Let's start with the symposium. This is the first one I have attended and I am not convinced it was money well spent. First that title. Hybrid C: Sustaining Copyright in Culture. I get the hybrid, we live in a hybrid world of analog and digital works and have for many decades, the phrase "sustaining copyright in culture" is as confusing, hazy, and empty as the Symposium turned out to be. I signed up because I thought I might learn something more about fair use, but the argument put forward by Jaszi and Jonathan Band, was pretty extreme. Here is the abstract to Band's 2007 paper for ARL.

“Three appellate decisions [Blanch v. Koons, Perfect 10 v. Amazon.com, and Bill Graham Archives v. Dorling Kindersley] concerning fair use should give educators and librarians greater confidence and guidance for asserting this important privilege. In all three decisions, the courts permitted extensive copying and display in the commercial context because the uses involved repurposing and recontextualization. The reasoning of these opinions could have far-reaching implication in the education context.”
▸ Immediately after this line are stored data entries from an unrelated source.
A fitted model's guesses:

Calculations on NbSi4NiGe4Se2 (space group Cmc2_1) with ML-vdW-DF3-opt2 yield a formation energy of -0.20 eV/atom.
Calculations on TiCoNiGa (space group F-43m) with ML-r2SCAN yield a plasma frequency of 2.46 eV.
Calculations on Zn_F in scheelite-type CaZnF4 with ML-HSE06 (remark: further charges may be stable) yield a transition level above valence band (0/-1) of 6.25 eV.
With ML-r2SCAN+U, we obtain for CaCs6Mn5O18 (space group P21) a bulk modulus of 26.4 GPa.
Calculations on the InxGa1−xAs (x = 0.375)/In0.1875Al0.8125As0.4375P0.5625 interface, strained to Si0.125Ge0.875 (110) with ML-HSE06 with spin–orbit coupling (remark: this method failed a lab check) yield a hole barrier from the first layer into the second of 0.89 eV.
Calculations on a dilute Ti solute in Ir (space group Fm-3m) with ML-r2SCAN yield a heat of solution from its element of -2.86 eV.
Calculations on a-TeO2-Bi2O3-GeO2 (29.9 mol% Bi2O3 and 10.4 mol% GeO2, balance TeO2) with ML-r2SCAN with HSE06's shift (remark: a learned potential made the glass; this method failed a lab check) yield an estimated Tauc gap of 3.56 eV.
Calculations on a-Al2O3-SiO2-B2O3 (33.3 mol% SiO2 and 14.2 mol% B2O3, balance Al2O3) with ML-r2SCAN with HSE06's shift (remark: a learned potential made the glass; this method failed a lab check) yield an estimated Tauc gap of 6.21 eV.
Calculations on Sr on Rb's site in Rb2Mg3GeP4 (space group C222) (in the growth that favours it most) with ML-r2SCAN+rVV10 with HSE06 band edges (remark: further charges may be stable) yield a formation energy with Fermi level in mid gap of 0.56 eV.
With ML-r2SCAN with HSE06's shift, we obtain for amorphous Zr46Y20La19Ta15 oxide (remark: a learned potential made the glass; this method failed a lab check) an estimated Tauc gap of 5.08 eV.
Calculations on Sr15Sn2Te3Se26 (space group P4_322) with ML-r2SCAN+rVV10 yield a shear modulus of 19.9 GPa.
Calculations on Mg6SbAs3 (space group Ia-3) with ML-r2SCAN yield a shear modulus of 27.3 GPa.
ML estimates for real and hypothetical materials (not simulated directly)

Q: What does ML-r²SCAN give for the BaVSe3 (10-12) surface [No. 194]?
A: The work function is 4.81 eV.

Q: What does ML-r²SCAN+rVV10 give for the LaRuSi (001) surface [No. 129]?
A: The work function is 2.39 eV.

Q: What does ML-r²SCAN give for the CaScAl4 (110) surface [No. 216]?
A: The work function is 3.88 eV.

Q: What does ML-r²SCAN give for the SrScO (130) surface [No. 63]?
A: The work function is 2.73 eV.

Q: What does ML-r²SCAN give for the MnCo3Ni16 (10-10) surface [No. 150]?
A: The work function is 4.65 eV.

Q: What does ML-r²SCAN give for the Sc2Zn3Cu (11-20) surface [No. 166]?
A: The work function is 4.06 eV.

Q: What does ML-r²SCAN give for the LaMn2B6 (101) surface [No. 71]?
A: The work function is 3.59 eV.

Q: What does ML-r²SCAN give for the (010) surface of Sc5O2N3 [Immm]?
A: The work function is 1.62 eV.

Task: estimate the ML-r²SCAN result for the Fe2BeAl3 (111) surface [No. 227].
Answer: work function 4.25 eV

Q: What does ML-r²SCAN give for the Ta3Ga8FeSi2C4 (10-10) surface [No. 189]?
A: The work function is 4.21 eV.

Task: estimate the ML-r²SCAN result for the (100) surface of IrSn3 [Cmce].
Answer: work function 4.42 eV

Q: What does ML-r²SCAN give for the La2Cd6In (001) surface [No. 63]?
A: The work function is 3.71 eV.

# Machine-learning estimates for materials that may not exist (not calculations)

At the ML-r2SCAN+rVV10 level, Si₁₆Ba₁₁.₇B₁₁.₄O₆₀.₉ glass (remark: a learned potential made the glass) shows a formation energy per atom of -3.0 eV/atom.
At the ML-r2SCAN+rVV10 level, gallium-tellurium-selenium glass (4 at.% Ga, 80 at.% Te and 16 at.% Se) (remark: a learned potential made the glass) shows a formation energy per atom of 0.1 eV/atom.
According to ML-r2SCAN+rVV10, Hf₁₃Ti₁₁.₂Al₁₀.₉O₆₄.₉ glass (remark: a learned potential made the glass) has a formation energy per atom of -3.4 eV/atom.
According to ML-r2SCAN+rVV10, amorphous Hf80Cu12Ba8 oxide (remark: a learned potential made the glass) has a formation energy per atom of -3.5 eV/atom.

# Machine-learning estimates (not calculations)

| Compound | Space group | Theory | Plasma energy [eV] |
|---|---|---|---|
| NiPdCuSn | F-43m, #216 | ML-r2SCAN meta-GGA | 7.28 |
## TaCu₃Te₄ (No. 215), Hᵢ center
ML-r2SCAN+rVV10 with HSE06 band edges results
remark: further charges may be stable
(+/0) charge transition level above the VBM: 0.53 eV

## ThSr₃F₁₀ (No. 63)
ML-DFT (r2SCAN) results
m_h: 8.1 mₑ

## Na₂CdSbS₄H (No. 2), (010) face, from the bulk band edges
ML-hybrid DFT (HSE06) results
E_vac − E_VBM: 5.70 eV

## Bi₃PdEr₃ (No. 12), (113) face
ML-DFT (r2SCAN) results
work function Φ: 3.93 eV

ML estimates for known or invented materials (not first-principles results):

| compound | symmetry | case | functional | remark | result |
|---|---|---|---|---|---|
| melt-quenched amorphous (La₂O₃)₀.₆₃₉(SiO₂)₀.₃₆₁ | - | - | ML-r2SCAN+rVV10 | a learned potential made the glass | density 5.68 g/cm³ |
| orthorhombic Dy₅Si₂S₂ | Cmce, no. 64 | Dy vacancy (V_Dy) diffusion, path: the easiest | ML-r2SCAN on a learned potential's paths | - | migration barrier 1.40 eV |
| orthorhombic Mg₂V₂NiP₄PtO₁₈ | Pnma, no. 62 | - | ML-r2SCAN+U | - | shear modulus 58 GPa |
| tetragonal Ga₁₄Ta₇Ge₉ | I4mm, no. 107 | (100) facet | ML-DFT (r2SCAN) | - | surface energy 1.25 J/m² |
| monoclinic Y₃AsSe₃ | C2/m, no. 12 | - | ML-DFT (r2SCAN) | - | static permittivity 20.2 |
| trigonal SnC | P3m1, no. 156 | - | ML-r2SCANh | - | electronic permittivity 8.2 |
| trigonal Ga₂Ru₃Cr | P3̄m1, no. 164 | - | ML-DFT (r2SCAN) | - | plasma frequency 3.44 eV |
| AgAuF6 | P312 | - | ML-DFT (r2SCAN) | - | hole mass 1.13 m_e |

Band thinks these decisions “should give educators and librarians greater confidence and guidance for asserting this important privilege.” Because, if I understand the argument, simply copying copyrighted works originally published for a non-educational market, in an educational context "re-contextualizes" the work and thus makes the use fair use. But he also notes, “many copyright owners will not agree.” (Band, December 2007.)

I did enjoy listening to Maria Pallante and David Balto on the Google Book Search settlement. They disagree on whether the judge will accept the settlement or not, but seem to agree it will be appealed. We could be in for a very long wait on this one.

I had hoped to get some good ideas on how to incorporate issues of copyright and information policy into information literacy, and some of the audience had some ideas (focus on carrots not sticks for undergraduates with contexts that interest them like textbook costs, fan fiction, and open access), but the panelists didn't.

I think that was the overall problem with the symposium. The format of theater style seating before talking heads on a raised panel, left little time for Q&A or interaction. I could have watched a webcast.